Sofia Sapega sapega_sofia / instagram

Belarus has extended the house arrest of a Russian student who was detained when Minsk ordered the forced landing of a Ryanair flight to arrest a dissident blogger, the BBC’s Russian service has reported.

Russian citizen Sofia Sapega, 23, was arrested alongside her boyfriend, Belarusian opposition blogger Roman Protasevich, in May. The pair were traveling together from Athens to Lithuania, where they lived in exile.

Authorities in Minsk have extended Sapega’s house arrest until Dec. 25, her mother Anna Dudich told the BBC.

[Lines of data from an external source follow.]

According to HSE06, phosphorus oxynitride (Cc) has a calculated least direct gap of 7.22 eV, a density of 2.64 g/cm³ and an energy above competing phases of -53 meV/atom.
According to r²SCAN+rVV10, Lu4PNCl4 (P-3m1) has a magnetic moment of 0.00 μB/atom.
At the r²SCAN+rVV10 level, calcium diazenide (I4/mmm) shows a share of sunlight that a flat surface absorbs of 14 %, a plasmonic quality −ε1/ε2 at 633 nm of 6.96 and a reflectance at 633 nm of 90 %.
According to HSE06, Li5CuI6 (P31m) has a calculated band gap of 4.54 eV.
At the G₀W₀@r²SCAN (with r²SCAN's spin-orbit coupling added) level, Ca2RuH6 (Fm-3m) shows a calculated least direct gap by G0W0 with spin-orbit coupling of 4.16 eV and a calculated excess of the least direct gap over the band gap by G0W0 with spin-orbit coupling of 0.00 eV.
According to r2SCAN, rock-salt TiN (Fm-3m) has a density of 5.39 g/cm³ and a states at Fermi level of 0.41 per eV per atom. In the lab, it shows a density of 5.44 g/cm³ (NaCl type).
At the r²SCAN+rVV10 level, KSbO2 (Pbcm) shows a volume of 19.8 Å³/atom.
At the PBEsol level, Zr5CdPb3 (P63/mcm) shows a mean linear thermal expansion at 300 K in the full quasi-harmonic approximation by PBEsol of 10.9 10⁻⁶/K and a share of the other modes' expansion at 300 K that stiffening modes cancel, by PBEsol of 0.0 %.
According to PBEsol, ScAgAu (I4mm) has a density of 10.82 g/cm³ and a states at Fermi level of 0.37 per eV per atom.
At the PBEsol level, K3H (P-3m1) shows a phonon-limited resistivity at 300 K along the best direction of 12.90 μΩ cm, a ratio of the highest to the lowest resistivity by direction of 22.92, a phonon-limited resistivity at 77 K by Ziman's formula of 2.13 μΩ cm, a rise of the phonon-limited resistivity with temperature at 300 K of 0.44 % per K, a Drude lifetime of the electrons at 300 K of 31.4 fs and a plasma energy in PBEsol of 2.87 eV.
At the r2SCAN level, NaSb(CO3)2 (R-3) shows a formation energy of -1.50 eV/atom.
According to G₀W₀@r²SCAN, K2NaH3 (P-3m1) (start: r²SCAN) has a least direct gap by G0W0 from r2SCAN of 6.30 eV and an excess of the least direct gap over the band gap by G0W0 from r2SCAN of 0.13 eV.
At the r²SCAN+rVV10 level, GeSiAs2 (P63/mmc) shows a density of 4.42 g/cm³, an energy above competing phases of 22 meV/atom and a cohesive energy of 3.81 eV/atom.
At the r²SCAN+rVV10 level, CsBa2I4Cl (I4/mcm) shows a magnetic moment of 0.00 μB/atom.
According to r2SCAN, Ti2ReTc5 (R-3m) has a volume of 14.6 Å³/atom.
According to r2SCAN, La2Cu (I4/mcm) has a density of 6.53 g/cm³, a cohesive energy of 3.97 eV/atom and a states at Fermi level of 0.93 per eV per atom.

Sapega faces three criminal charges: organizing violations of public order, inciting hatred and organizing mass unrest, each of which carry maximum sentences ranging from three to 15 years in prison.

Protasevich founded the independent Nexta telegram channel, which Belarus’ strongman leader Alexander Lukashenko says played a key role in organizing the mass street protests that rocked the country last summer.

The Ryanair jet’s forced landing in May thrust the embattled Lukashenko into a fresh international scandal, drawing condemnation from dozens of Western leaders and resulting in airspace bans from most major Western carriers.

While the Kremlin has previously said Russian President Vladimir Putin raised Sapega's case with Lukashenko, there has been little sign of sustained pressure from Minsk's key backer Moscow.

Protests erupted across Belarus last summer after Lukashenko claimed victory in a presidential election widely condemned by critics at home and abroad as fraudulent. Western countries slapped rounds of sanctions on Belarus, including its key industries, over the Lukashenko regime’s brutal crackdown on the protests.

All opposition leaders were arrested or fled the country before the vote while thousands of Belarusians have fled to countries like Lithuania, Poland and Ukraine following the election. 

Svetlana Tikhanovskaya, who ran against Lukashenko after her husband was jailed while mounting a presidential campaign, claims to be the true winner and now lives in exile.

Russia has become an even more crucial backer of Belarus and Lukashenko in the year since his disputed reelection and the regime's aggressive crackdown against its critics.